* Task description: In the review of Orange Is the New Black's second season, what is the name of the roach that Piper accidentally kills?

* Excerpted text:
■ ■ ■ ■

The Reign of Whitey Is Never Over

Orange Is the New Black’s second season still falls flat on class and race.

Yasmin Nair

The conflict between Vee (Lorraine Toussaint, R) and Red (Kate Mulgrew, L) brings the show's race problems to the fore. (JoJo Whilden / Netflix)

This review contains spoilers about the first and second seasons of Netflix’s Orange Is the New Black.

If Season 1 made prison seem like Camp PrisonCanBeFun for girls, Season 2 is bleaker and filled with reminders that the only certainty about prison life, besides the roaches and the shit bubbling up through bad plumbing, is the absolute uncertainty.

Netflix’s summer 2013 hit series, Orange Is the New Black, became that rare show that enters the cultural lexicon and propels little-known actors to stardom — notably Uzo Aduba (“Crazy Eyes”/Suzanne), Taylor Schilling (Piper Chapman) and Laverne Cox (Sophia Burset).

At the start of the second season, released on Friday, we meet someone with the potential to become the first non-human breakout star of the series: a roach named Yoda. But alas, before Yoda can take his place as the Archy of the twenty-first century, he is accidentally squelched to death by Piper as she steps into a new cell in Chicago’s Metropolitan Detention Center (MDC) (based on the Metrapolitan Correctional Center in Chicago).

■ ■ ■ ■

* Supplied material:
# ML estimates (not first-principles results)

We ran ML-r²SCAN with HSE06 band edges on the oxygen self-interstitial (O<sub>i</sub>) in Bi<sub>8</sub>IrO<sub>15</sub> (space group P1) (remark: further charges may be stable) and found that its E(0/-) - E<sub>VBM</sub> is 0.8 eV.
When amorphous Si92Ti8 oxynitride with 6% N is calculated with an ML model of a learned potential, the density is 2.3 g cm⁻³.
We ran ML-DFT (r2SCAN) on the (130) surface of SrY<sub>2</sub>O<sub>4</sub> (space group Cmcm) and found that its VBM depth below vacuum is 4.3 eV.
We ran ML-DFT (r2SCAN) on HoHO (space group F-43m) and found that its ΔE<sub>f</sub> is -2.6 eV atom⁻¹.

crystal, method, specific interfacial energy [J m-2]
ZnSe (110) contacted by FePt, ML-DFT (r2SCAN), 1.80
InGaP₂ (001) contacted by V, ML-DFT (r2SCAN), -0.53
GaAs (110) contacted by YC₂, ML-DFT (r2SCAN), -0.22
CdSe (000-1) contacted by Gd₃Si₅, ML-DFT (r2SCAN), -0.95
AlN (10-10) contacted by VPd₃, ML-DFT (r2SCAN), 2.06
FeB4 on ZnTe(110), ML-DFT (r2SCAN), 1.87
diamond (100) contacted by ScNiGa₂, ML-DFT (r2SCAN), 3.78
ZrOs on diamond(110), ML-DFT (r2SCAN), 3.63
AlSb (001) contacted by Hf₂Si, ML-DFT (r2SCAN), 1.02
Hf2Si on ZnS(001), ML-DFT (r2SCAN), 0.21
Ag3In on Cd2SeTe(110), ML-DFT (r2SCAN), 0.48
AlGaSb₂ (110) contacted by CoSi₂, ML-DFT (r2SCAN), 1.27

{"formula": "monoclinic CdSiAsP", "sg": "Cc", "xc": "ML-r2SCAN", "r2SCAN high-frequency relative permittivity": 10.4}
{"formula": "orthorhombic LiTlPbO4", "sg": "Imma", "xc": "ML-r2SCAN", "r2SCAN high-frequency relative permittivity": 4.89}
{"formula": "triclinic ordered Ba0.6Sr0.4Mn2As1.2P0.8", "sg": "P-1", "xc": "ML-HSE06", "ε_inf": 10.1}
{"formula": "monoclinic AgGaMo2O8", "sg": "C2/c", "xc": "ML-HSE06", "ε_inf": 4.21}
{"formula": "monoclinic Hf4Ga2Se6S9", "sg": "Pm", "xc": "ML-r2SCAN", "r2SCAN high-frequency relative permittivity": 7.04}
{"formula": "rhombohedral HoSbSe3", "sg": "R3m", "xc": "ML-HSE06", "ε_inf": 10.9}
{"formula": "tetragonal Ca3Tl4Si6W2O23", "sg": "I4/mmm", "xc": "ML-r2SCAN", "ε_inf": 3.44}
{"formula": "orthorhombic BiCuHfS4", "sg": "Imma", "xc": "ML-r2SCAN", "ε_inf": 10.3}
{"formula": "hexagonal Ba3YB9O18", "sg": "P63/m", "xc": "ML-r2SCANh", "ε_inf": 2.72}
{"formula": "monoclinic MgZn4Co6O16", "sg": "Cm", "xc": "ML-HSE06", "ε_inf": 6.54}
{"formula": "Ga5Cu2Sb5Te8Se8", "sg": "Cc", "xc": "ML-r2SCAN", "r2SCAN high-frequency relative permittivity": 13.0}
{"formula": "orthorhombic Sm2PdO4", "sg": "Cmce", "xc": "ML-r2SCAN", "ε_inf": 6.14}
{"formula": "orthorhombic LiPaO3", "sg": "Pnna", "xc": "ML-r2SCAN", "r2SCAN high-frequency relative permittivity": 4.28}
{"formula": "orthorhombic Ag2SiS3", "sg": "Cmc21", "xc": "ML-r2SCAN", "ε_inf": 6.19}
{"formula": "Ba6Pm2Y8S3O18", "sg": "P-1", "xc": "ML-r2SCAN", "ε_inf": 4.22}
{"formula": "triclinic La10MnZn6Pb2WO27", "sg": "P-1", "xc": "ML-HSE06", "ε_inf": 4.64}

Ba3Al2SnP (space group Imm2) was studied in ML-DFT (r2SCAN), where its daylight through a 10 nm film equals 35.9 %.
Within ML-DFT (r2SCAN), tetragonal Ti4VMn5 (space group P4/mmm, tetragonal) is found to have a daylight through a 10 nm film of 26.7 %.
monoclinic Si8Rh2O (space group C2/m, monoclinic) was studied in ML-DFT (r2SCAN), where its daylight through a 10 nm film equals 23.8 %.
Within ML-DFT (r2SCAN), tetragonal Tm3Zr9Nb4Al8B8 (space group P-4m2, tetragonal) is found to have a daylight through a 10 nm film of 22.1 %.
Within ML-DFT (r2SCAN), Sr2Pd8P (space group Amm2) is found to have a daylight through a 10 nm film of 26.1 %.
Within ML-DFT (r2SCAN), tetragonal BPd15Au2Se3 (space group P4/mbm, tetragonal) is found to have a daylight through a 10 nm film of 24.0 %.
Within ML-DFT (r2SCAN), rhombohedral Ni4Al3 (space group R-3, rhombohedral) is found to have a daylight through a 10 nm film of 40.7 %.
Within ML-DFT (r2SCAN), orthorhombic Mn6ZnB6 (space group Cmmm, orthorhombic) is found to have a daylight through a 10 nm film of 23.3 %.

■ ■ ■ ■

* Exercise answer: Yoda